● SUPPLIED PASSAGE:
◇ ◇ ◇

Overutilized ratio (in % of the 20s test):
+------+-------+-----------+----------+------------+
| util | count | without   | with     | ratio      |
+------+-------+-----------+----------+------------+
| 4    | 8     | 0.154992  | 0.049429 | -68.108419 |
| 4    | 12    | 0.132593  | 0.061762 | -53.420202 |
| 4    | 16    | 6.798091  | 4.606102 | -32.244179 |
| 8    | 8     | 1.360703  | 0.174626 | -87.166465 |
| 8    | 12    | 0.519704  | 0.250469 | -51.805502 |
| 8    | 16    | 12.114269 | 8.969281 | -25.961019 |
+------+-------+-----------+----------+------------+
Std:
+------+-------+----------+----------+
| util | count | without  | with     |
+------+-------+----------+----------+
| 4    | 8     | 0.212919 | 0.036856 |
| 4    | 12    | 0.069696 | 0.060257 |
| 4    | 16    | 0.63995  | 0.542028 |
| 8    | 8     | 2.158079 | 0.211775 |
| 8    | 12    | 0.089159 | 0.187436 |
| 8    | 16    | 0.798565 | 1.669003 |
+------+-------+----------+----------+

------

Analysis:

- [1]
Without the patch, 2 tasks end up on one little CPU. This consumes
less energy than using the medium/big CPU according to the energy model,
but EAS should not be capable of doing such task placement as the little
CPU becomes overutilized.
Without the patch, the system is overutilized a lot more than with the patch.

-
Looking at the overutilized ratio, being overutilized 0.5% of the time or
0.05% of the time might seem close, but it means that EAS ended up
doing a bad task placement multiple, independent times.

-
The overutilized ratio should be checked along the energy results as it
shows how much EAS was involved in the task placement.

-
Overall, the energy consumed is less. The quantity of energy saved varies
with the workload.

◇ ◇ ◇

● DIRECTIONS: From the passage on overutilized ratios, list all values given in the "ratio" column of the first table, in order from top to bottom.

● DATA BELOW:
◇ ◇ ◇

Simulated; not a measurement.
{"formula": "Mn2As3", "space_group": "C2/m", "property": "relaxed structure and formation energy", "method": {"name": "r²SCAN", "program": "dft", "known_error": "On magnetic metals in our tests, it missed measured formation enthalpies by 0.08 eV per atom and volumes by 2% on average. Its competing phases and elements may have used any of our builds. Put on one zero, their energies agreed within 0.13 meV per atom in nine of ten, but about one magnetic run in fifty ended in another state."}, "notes": ["The hull is built from a list of measured and predicted phases of these elements, in the same method. Most of those were relaxed by a learned potential and then loosely by DFT, which in a few left the potential's cell as it was.", "In our tests the cohesive energies of 22 transition metals missed by 0.4 eV per atom on average, and a compound carries its elements' errors in proportion.", "The states at the Fermi level are averaged over about 0.1 eV.", "A label such as Mn1 counts that element's sites, in the structure's order.", "The formation energy is relative to antiferromagnetic δ-Mn (lower in r²SCAN than its usual form) and black As (not its usual form).", "Our list of phases has no other structure of this formula, so none was compared.", "r²SCAN can give a metal moments that are too large, or that the real one lacks, and can choose the wrong order.", "r²SCAN's large moments on Mn made several metals' volumes over 5% too large in our tests."], "values": {"formation_energy_eV_per_atom": -0.291, "energy_above_hull_meV_per_atom": 65, "cohesive_energy_eV_per_atom": 3.31, "band_gap_eV": 0.0, "states_at_fermi_level_per_eV_per_atom": 0.27, "unenhanced_sommerfeld_coefficient_mJ_per_K2_per_mol_of_atoms": 0.64, "density_g_per_cm3": 6.03, "volume_Å3_per_atom": 18.43, "magnetic_order": "ferromagnetic", "kind_of_order_is_decided_in_this_method": true, "net_moment_μB_per_formula_unit": 6.19, "dimensions_of_bonding": 3, "is_polar": false, "nearest_neighbours_Å": {"As–As": 2.44, "Mn–As": 2.47}, "neighbours": {"Mn1": "6 As at 2.48 to 2.59 Å and 1 Mn at 3.04 Å [MnAs₆ octahedron, angles 86 to 95°]", "Mn2": "6 As at 2.47 to 2.54 Å and 1 Mn at 3.04 Å [MnAs₆ octahedron, angles 87 to 95°]", "As1": "4 Mn (2 at 2.47, 1 at 2.50 and 1 at 2.53 Å)", "As2": "4 Mn (3 at 2.48 and 1 at 2.55 Å)", "As3": "1 As at 2.44 Å and 4 Mn (2 at 2.54 and 2 at 2.59 Å)"}, "lowest_mixture_of_other_formulas": [{"formula": "MnAs", "space_group": "P6_3/mmc", "share_of_atoms": 0.8, "formation_energy_eV_per_atom": -0.446, "structure_is_from": "the Materials Project"}, {"formula": "As", "share_of_atoms": 0.2}], "energy_above_that_mixture_meV_per_atom": 65}, "structure": {"cell": {"a": 12.82, "b": 3.65, "c": 9.584, "beta": 124.74}, "sites": [["Mn", "4i", 0.1201, 0, 0.3422], ["Mn", "4i", 0.2467, 0, 0.1541], ["As", "4i", 0.1197, 0, 0.8372], ["As", "4i", 0.3571, 0, 0.4669], ["As", "4i", 0.3978, 0, 0.8617]], "relaxed_in": "r²SCAN", "before_relaxation": {"source": "a guess, made by putting other elements into another crystal's structure, and relaxing or resizing it with learned potentials", "space_group": "C2/m", "cell": {"a": 12.979, "b": 3.541, "c": 9.447, "beta": 122.47}, "sites": [["Mn", "4i", 0.1133, 0, 0.3419], ["Mn", "4i", 0.2407, 0, 0.1387], ["As", "4i", 0.117, 0, 0.828], ["As", "4i", 0.337, 0, 0.4478], ["As", "4i", 0.4002, 0, 0.868]]}}, "notes_on_the_results": {"notes": ["DFT reaches this structure both by itself and after a learned potential has taken the relaxation's first steps. No distortion of lower symmetry was looked for, except any that an order of spins or orbitals brings, so the crystal may be unstable against one.", "Through its 6 As, each Mn shares a face with 1 Mn, edges with 4 Mn, and corners with 7 Mn (Mn–As–Mn 122 to 136°)."]}, "run_times": {"relaxation_and_ground_state": ["The learned potential PET-OMat, first guess at the structure, which DFT may not use (10 atoms): 8 s on 4 vCPUs (AMD EPYC).", "r²SCAN single point, 2 runs (10 atoms, spin-polarised): 13 s (81 k-points) and 14 s (54 k-points) on 4 vCPUs (AMD EPYC).", "r²SCAN single point, 32 runs (spin-polarised): from 9 s (10 atoms, 288 k-points, light settings) to 75 s (20 atoms, 324 k-points) on 16 vCPUs, summing to 11 min.", "r²SCAN relaxation, 7 runs (spin-polarised): from 16 s (10 atoms, 108 k-points, 5 steps) to 71 s (20 atoms, 120 k-points, 7 steps) on 16 vCPUs (AMD EPYC), summing to 4.3 min.", "r²SCAN single point with band energies (10 atoms, 648 k-points, bands at 314 k-points, spin-polarised): 34 s on 16 vCPUs (AMD EPYC).", "Together these used 4.3 vCPU-hours."]}}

◇ ◇ ◇

● FINISHED EXERCISE:
- -68.108419
- -53.420202
- -32.244179
- -87.166465
- -51.805502
- -25.961019